» **Assignment**
Please quote exactly the lines below from the line containing "vacuum 4.17 eV |" to the line containing "1.30 J m-2 |", both lines included, and nothing else.

★ ★ ★

DFT results

compound & symmetry & system & method & remark & result & lab value \\
\hline
tetragonal Cd2GaFe3 & P4/mmm, tetragonal & - & LDA & doubtful: it relaxed to a cell whose proportions differ from the given one's by over 8%; without LO-TO splitting & maximum zone-center phonon frequency (no LO-TO splitting) 256 1/cm & - \\
triclinic C2F6Hg2O6S2 & P-1, triclinic & external pressure of 3 GPa & DD-RSH-CAM & - & computed bandgap 6.51 eV & - \\
rhombohedral Ga2NiFe4 & R-3m, rhombohedral & under biaxial strain of +1.5% in the (0001) plane & PBEsol & - & average volume per atom 11.9 A^3/atom & - \\
rhombohedral CuCo3Mo3 & R3m, rhombohedral & external pressure of 12 GPa & r2SCAN & - & net magnetic moment μ 0.63 μ_B/atom & - \\
trigonal Na2AgCl3 & P-3m1, trigonal & - & PBEsol0 & - & computed bandgap 5.00 eV & - \\
orthorhombic Sn3Pd & Cmce, orthorhombic & under biaxial strain of +1% in the (001) plane & LDA & - & density of states within about 0.4 eV of the Fermi energy 0.389 states/eV per atom & - \\
Sc2Ge2O7 & C2/c & - & mBJ & - & effective mass of electrons 3.23 m_0 & - \\
orthorhombic Ga5Co2Sr & Immm, orthorhombic & - & PBEsol & - & average volume per atom 16.9 A^3/atom & - \\
orthorhombic PbSnIn2Au8Sb4 & Cmmm, orthorhombic & - & SevenNet-l3i5 (machine-learned potential) & - & average volume per atom 24.4 A^3/atom & - \\
rhombohedral CuGePS & R3m, rhombohedral & +4.5% [0001]/[1-100] shear strain & r2SCAN & - & average nearest-neighbor distance ⟨dNN⟩ 2.216 angstrom; smallest first-neighbour distance of sulfur 2.211 angstrom; longest S–X distance (X = first-shell neighbor) 2.298 angstrom & - \\
monoclinic CdZnCu4Ge2S2Se6 & Cm, monoclinic & - & CAM-B3LYP & - & computed minimum direct band gap 3.694 eV & - \\
tetragonal In2CaTe4 & I422, tetragonal & - & HSEsol & - & computed bandgap 1.36 eV & - \\
orthorhombic TaHf2TiSi4 & Pmmm, orthorhombic & +1.5% uniaxial strain parallel to [100] & r2SCAN & - & length of lattice vector a 3.777 angstrom; cell length b 4.628 angstrom; unit-cell parameter c 7.464 angstrom; D_calc 8.885 g/cm3; average nearest-neighbor distance ⟨dNN⟩ 2.629 angstrom; smallest first-neighbour distance of hafnium 2.696 angstrom & - \\
orthorhombic RhMnAsO & Pmmn, orthorhombic & spin-parallel state & GAM & - & density of states within about 0.4 eV of the Fermi energy 0.252 states/eV per atom; maximum spin magnetic moment on a single atom 4.365 Bohr magnetons & - \\
monoclinic Nb2Mg3O8 & C2/m, monoclinic & -2% uniaxial strain parallel to [100] & r2SCAN & - & longest Mg–X distance (X = first-shell neighbor) 2.099 angstrom; average Poisson strain 0.824 % & - \\
monoclinic C6H6BFO2 & P2_1/c, monoclinic & under biaxial strain of +2% in the (010) plane & HSE06+D3 & - & computed bandgap 4.94 eV & - \\
Pt2Si & Fm-3m & - & LDA & - & lowest zone-centre optic mode frequency (negative when imaginary) 167.3 1/cm & - \\
TaCo5Al4 & P4/mmm & at 12 GPa & r2SCAN & - & density of states within about 0.2 eV of the Fermi energy 0.315 states/eV per atom & - \\
tetragonal Ti4O5 & I4/m, tetragonal & +1% uniaxial strain parallel to [001] & PBEsol+DMFT & - & computed bandgap 0.00 eV & - \\
orthorhombic PdPt6Fe5 & Cmmm, orthorhombic & NSP calculation & PBEsol & - & average volume per atom 12.9 A^3/atom & - \\
tetragonal CuFe & P4/mmm, tetragonal & - & TPSS & - & density of states within about 0.2 eV of the Fermi energy 0.826 states/eV per atom; average electron speed at the Fermi level 3.880 10⁵ m/s; spin polarization around the Fermi energy -62.84 %; maximum spin magnetic moment on a single atom 2.711 Bohr magnetons & Fe0.5Cu0.5 (alloy, Fm-3m): ordered moment = 2.35 μB (for Fe, low-temperature saturation magnetization) \\
Lu2GeSe & R-3m & on the lattice of Lu2SiSe & r2SCAN & - & density of states within about 0.2 eV of the Fermi energy 0.143 states/eV per atom; Voigt–Reuss–Hill shear modulus 51.97 GPa; Young's modulus (Voigt–Reuss–Hill average) 126.9 GPa; second-order elastic constant C11 138.7 GPa; second-order elastic constant C12 41.91 GPa; second-order elastic constant C13 46.09 GPa & - \\
cubic AuScSr2O6 & Fm-3m, cubic & external pressure of 6 GPa & r2SCAN & doubtful & harmonic average of the effective mass of holes over crystal directions 2.202 m_0 & - \\
rhombohedral H4PbAsCl3 & R3, rhombohedral & - & SCAN+rVV10 & - & average volume per atom 19.7 A^3/atom & - \\
monoclinic Lu6Se5 & C2/m, monoclinic & - & r2SCAN+D3(BJ)-ATM & - & density of states within about 0.4 eV of the Fermi energy 0.524 states/eV per atom & - \\
SrCuSe2 & Cmcm & - & PBEsol & - & density of states within about 0.2 eV of the Fermi energy 0.140 states/eV per atom & - \\
orthorhombic GaScY2N4 & Fmmm, orthorhombic & - & HSE06 & - & configurational energy (Pmm2 ordering taken as zero) 5.725 meV atom⁻¹ & - \\
ZrRhGa & P63/mmc & - & HISS & - & average volume per atom 16.6 A^3/atom & - \\
trigonal WHfSe4 & P-3m1, trigonal & - & r2SCAN+rVV10 & - & second-order elastic constant C44 16.27 GPa; VRH Poisson's ratio 0.201 & - \\
GaAlNBi & P3m1 & - & LAK & doubtful & average electron speed at the Fermi level 8.886 10⁵ m/s & - \\
hexagonal HfBaAs2 & P6_3/mmc, hexagonal & - & RPA@r2SCAN & - & ΔEf -1.17 eV/atom & - \\
triclinic C4H12F4O2S2Sn2 & P-1, triclinic & external pressure of 3 GPa & HSE06+D3(BJ) & - & computed bandgap 4.99 eV & - \\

First-principles data

| compound | symmetry | system | functional | remark | result |
|---|---|---|---|---|---|
| PdAgO3 | Cmmm | neutral O vacancy (3-fold site), 30-atom cell, from the pure elements | SevenNet-l3i5 (machine-learned potential) | - | defect formation enthalpy ΔH_f 0.81 eV |
| InSn | No. 187 | (11-20) face, thickness t = 19.4 Å | DFT (LDA) | doubtful: the cells may differ in a second way, such as a distortion that only some of them made, so their differences needn't come from the stated change | work function φ 4.03 eV |
| TaCo2B4 | Immm | (001) surface, 18.5 Å film | DFT (LDA) | - | work function φ 5.34 eV |
| Y2Cu4GaAl3 | No. 115 | neutral Ga-on-Y antisite, 30-atom simulation cell, with respect to the elemental phases | DFT-HSE06 | doubtful: it includes the strain energy of another functional's geometry | defect formation enthalpy ΔH_f 3.28 eV |
| ZrMoS2Te2 | No. 156 | neutral S vacancy (next to 3 Zr), 24-atom simulation cell, with respect to the elemental phases | DFT-r2SCAN | doubtful: it includes the strain energy of another functional's geometry | defect formation enthalpy ΔH_f 3.25 eV |
| VWCr2 | No. 225 | (110) face, thickness t = 8.3 Å | DFT-PBEsol | - | electronic density of states near the Fermi level (within about 0.2 eV) 0.910 states/eV per atom |
| Ti2TaNbC2 | P3m1 | neutral C vacancy (next to 3 Nb and 3 Ta), 48-atom cell | r2SCAN+SOC | - | electronic density of states near the Fermi level (within about 0.4 eV) 0.686 states/eV per atom |
| Sn2SiGe3 | No. 1 | Bi on the Ge site (site 3 of 6), 1 in every 12 substituted | r2SCAN+rVV10+SOC | - | computed gap between the highest occupied and lowest unoccupied levels 0.000 eV |
| Pt5Au | P4/mmm | (110) surface, 3.9 Å film | r2SCAN+SOC | doubtful | electronic density of states near the Fermi level (within about 0.2 eV) 1.238 states/eV per atom |
| MgRuGa | - | (100) surface slab, about 10 Å thick, orientation given in the ordered crystal's axes, with aluminum in place of the outermost gallium | DFT-PBEsol | - | work function φ 4.25 eV |
| ScGaAl8N10 | No. 8 | - | DFT-r2SCAN | - | ΔE_f -1.56 eV per atom |
| Hg2Zn3Se4Te | No. 44 | (010) face, thickness t = 6.3 Å | DFT-r2SCAN | - | CBM depth below vacuum 4.17 eV |
| TaNb5Mo6 | Immm | (001) surface, 20.3 Å film | MACE-MPA-0 (machine-learned potential) | - | surface energy per unit area 2.55 J m-2 |
| Ba2LaRuO6 | No. 2 | Cl on the O site (site 1 of 3), 1 in every 24 substituted | DFT-PBEsol | not the ground state | total spin magnetic moment of the cell 11 Bohr magnetons; largest atomic spin magnetic moment 1.528 Bohr magnetons |
| ScZr4Se8 | No. 166 | - | DFT-HSE06 | - | electronic density of states near the Fermi level (within about 0.4 eV) 0.336 states/eV per atom |
| TaCrP | No. 157 | neutral O at an interstitial site, 27-atom simulation cell | PBEsol+DMFT | - | maximum PM-phase persistent d-shell moment 0.513 Bohr magnetons; maximum instantaneous local moment of a d shell 2.008 Bohr magnetons |
| Ti6Bi2P | No. 189 | (10-10) face, thickness t = 6.3 Å | AM05 | doubtful: it includes the strain energy of another functional's geometry | surface energy per unit area 1.30 J m-2 |
| Zr2Ni4ZnAl | No. 164 | (10-10) face, thickness t = 10.5 Å | DFT-r2SCAN | - | work function φ 3.71 eV |
| In3GaAl2As6 | No. 8 | neutral Al vacancy (site 1 of 2), 36-atom simulation cell, with respect to the elemental phases | OFR2 | doubtful: it includes the strain energy of another functional's geometry | defect formation enthalpy ΔH_f 4.14 eV |
| In3Ga2N5 | R3m | neutral N interstitial, 30-atom cell | TPSSh | doubtful: the moment doesn't fit the electron count, so bands are partly filled on this k-mesh | total spin magnetic moment of the cell 1.5 Bohr magnetons; largest atomic spin magnetic moment 0.488 Bohr magnetons |
| Ca5Bi3O12 | P-62m | neutral O vacancy (5-fold site), 40-atom cell, from the pure elements | DFT-HSE06 | doubtful: it includes the strain energy of another functional's geometry | defect formation enthalpy ΔH_f 1.14 eV |
| RbNaMgO2 | - | (001) surface slab, about 9 Å thick, orientation given in the ordered crystal's axes, with thallium in place of the outermost rubidium | DFT-HSE06 | - | computed minimum direct band gap 3.179 eV |
| Ti8C2N3 | No. 12 | (110) face, thickness t = 10.2 Å | DFT-r2SCAN | - | electronic density of states near the Fermi level (within about 0.2 eV) 0.754 states/eV per atom |
| NiB | C2/c | Al substituting for B, 1 in 16 | DFT (LDA) | - | electronic density of states near the Fermi level (within about 0.4 eV) 0.459 states/eV per atom |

★ ★ ★

» **Task result**
| Hg2Zn3Se4Te | No. 44 | (010) face, thickness t = 6.3 Å | DFT-r2SCAN | - | CBM depth below vacuum 4.17 eV |
| TaNb5Mo6 | Immm | (001) surface, 20.3 Å film | MACE-MPA-0 (machine-learned potential) | - | surface energy per unit area 2.55 J m-2 |
| Ba2LaRuO6 | No. 2 | Cl on the O site (site 1 of 3), 1 in every 24 substituted | DFT-PBEsol | not the ground state | total spin magnetic moment of the cell 11 Bohr magnetons; largest atomic spin magnetic moment 1.528 Bohr magnetons |
| ScZr4Se8 | No. 166 | - | DFT-HSE06 | - | electronic density of states near the Fermi level (within about 0.4 eV) 0.336 states/eV per atom |
| TaCrP | No. 157 | neutral O at an interstitial site, 27-atom simulation cell | PBEsol+DMFT | - | maximum PM-phase persistent d-shell moment 0.513 Bohr magnetons; maximum instantaneous local moment of a d shell 2.008 Bohr magnetons |
| Ti6Bi2P | No. 189 | (10-10) face, thickness t = 6.3 Å | AM05 | doubtful: it includes the strain energy of another functional's geometry | surface energy per unit area 1.30 J m-2 |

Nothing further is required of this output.